What I will say is that you should make this curry as soon as possible, because it is seriously delicious, as in "company-meal-for-skeptical-omnivores" delicious. I should also add that this recipe makes a lot of food, but it also freezes well and makes particularly excellent leftovers; in fact, I often make it a day in advance because it just keeps getting better and better.

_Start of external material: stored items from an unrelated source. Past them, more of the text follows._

Estimates, from a fitted model

Columns: ML-estimated κ_L [W/(m K)]; ML-estimated thermal conductivity λ [W/mK]; ML-estimated Hill shear modulus [GPa]; ML-estimated volume per atom [Å³ per atom]; ML-estimated formation enthalpy [eV/atom]
FePTe = 14.4, 9.5, 106, 16.71, -0.32
calcium praseodymium iron antimonide Ca0.09Pr0.81Fe4Sb12 = 1.24, 1.58, 56, 22.4, -0.21
OsZr2Se (Im-3) = 5.6, 8.9, 67, 19.14, -1.0
iridium indium sulfide IrInS = 9.3, 7.9, 61, 18.30, -0.52
VNiSn (F-43m) = 6.7, 5.8, 58, 16.30, -0.20
calcium aluminum phosphide Ca3Al2P4 = 2.44, 3.19, 37.5, 22.3, -1.2
CsGdTe3Hg = 0.54, 0.53, 11.8, 37.0, -1.1
calcium cerium antimonide Ca3.5Ce0.5Sb3 (I-43d, no. 220) = 1.29, 1.19, 25.2, 30.9, -1.2
intermetallic NbBaAu = 2.96, 3.84, 20.9, 26.2, -0.26
SiSe = 7.1, 7.0, 17.3, 24.2, -0.43
Cu12In4S13 = 2.25, 1.46, 23.0, 18.36, -0.48
Ag0.8InZn0.2Se2 = 0.72, 0.95, 15.6, 26.4, -0.51
rubidium cadmium indium selenide RbCdInSe3 (F-43m, no. 216) = 1.07, 0.94, 11.3, 31.2, -0.9
silver zinc phosphide AgZnP = 1.34, 1.75, 37.0, 17.21, -0.18
sodium tin silver sulfide Na2SnAg2S4 = 0.51, 0.58, 12.4, 23.2, -0.69
Gd0.04Nd0.96Zn = 3.23, 10.2, 24.9, 24.5, -0.37
EuCo1.92As1.85P0.15 = 5.3, 10.2, 43.9, 17.23, -0.72
Eu2MnSb2 = 1.39, 1.60, 24.2, 31.2, -1.0
scandium cobalt germanide ScCo2Ge = 15.3, 24.5, 78, 13.29, -0.61
ruthenium antimonide RuSb3 = 3.80, 4.72, 58, 23.6, -0.23
tantalum manganese germanide TaMnGe = 6.9, 5.7, 92, 14.69, -0.35
Zn3SeTe2 = 9.5, 5.9, 25.8, 26.1, -0.69
praseodymium gold arsenide PrAuAs2 (P4/nmm, no. 129) = 2.45, 11.9, 38.6, 21.4, -0.9
lanthanum cerium iron antimonide La0.178Ce0.712Fe4Sb12.02 = 1.44, 1.85, 58, 22.3, -0.23
cerium lanthanum oxide Ce0.9La0.1O2 = 7.7, 8.0, 79, 13.51, -3.8
potassium silver sulfide KAgS (Pnma, no. 62) = 0.98, 0.92, 13.6, 25.1, -0.80
Cd3P10In2 = 4.51, 3.24, 29.1, 22.6, -0.20
TbLi2As2 = 3.24, 3.34, 40.7, 19.34, -1.1
niobium tantalum cobalt antimonide Nb0.8256Ta0.0344CoSb (F-43m, no. 216) = 3.91, 6.7, 74, 17.67, -0.34
intermetallic YbNiBi = 3.78, 7.0, 33.7, 21.8, -0.61
barium nickel silver antimonide BaNi2Ag9Sb5 = 0.56, 12.0, 22.3, 20.7, -0.17
CuIr2Te3.81S0.19 = 3.79, 3.07, 24.6, 22.9, -0.27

Eggplant, Spinach, and Chickpea Curry
Ingredients
~ 2 tbsp. canola (or other) oil
~ 1 tsp. each: mustard seeds; cumin seeds
~ 2 cups chopped onion
~ 1 tbsp. each: minced garlic, grated ginger
~ 1 tsp each: salt, coriander, fenugreek powder, cumin, curry powder, garam masala
~ ½ tsp. each: cinnamon, asafoetida, cayenne pepper
~ 1/4 tsp. nutmeg
~ 6 cups diced eggplant
~ 1 15 oz. can fire-roasted tomatoes, including liquid
~ 1 15 oz. can coconut milk (I prefer the high test to the "lite" here)
~ 1 lb. frozen spinach
~ 1 15 oz. can chickpeas, drained
~ 1 tbsp. canola oil
~ 2 tsp. panch phoran

Directions:
~ In a large, deep pot, warm the oil over medium-high heat; add the cumin and mustard seeds and cook, stirring constantly, until the seeds begin to sizzle and pop. You might want to be wearing an apron while you do this. And safety goggles. (Just kidding...well, sort of.)
~ Add the onions and cook 5 minutes, until they're just starting to brown, then add the garlic and ginger. Cook a few minutes longer, adding a little water as necessary to prevent sticking.
~ Add the eggplant and the remaining seasonings, stirring to make sure the the vegetables are coated. Cook 5 minutes, until the eggplant begins to soften.
~ Pour in the canned tomatoes and coconut milk, stirring well to combine.
~ Add the spinach and the chickpeas, then cover and bring to a boil. Reduce the heat to low and simmer for about 45 minutes to an hour, stirring every ten minutes or so to make sure it doesn’t stick or need more liquid. The eggplant should be completely broken down, and the liquid reduced to a thick stew.
~ In a small pot, heat the remaining 1 tbsp. canola oil, and fry the panch phoran for about a minute, just until the seeds begin to pop. Pour this mixture into the curry, and stir to combine.
~ Serve hot over basmati rice, with your favorite spicy pickle and/or chutney on the side.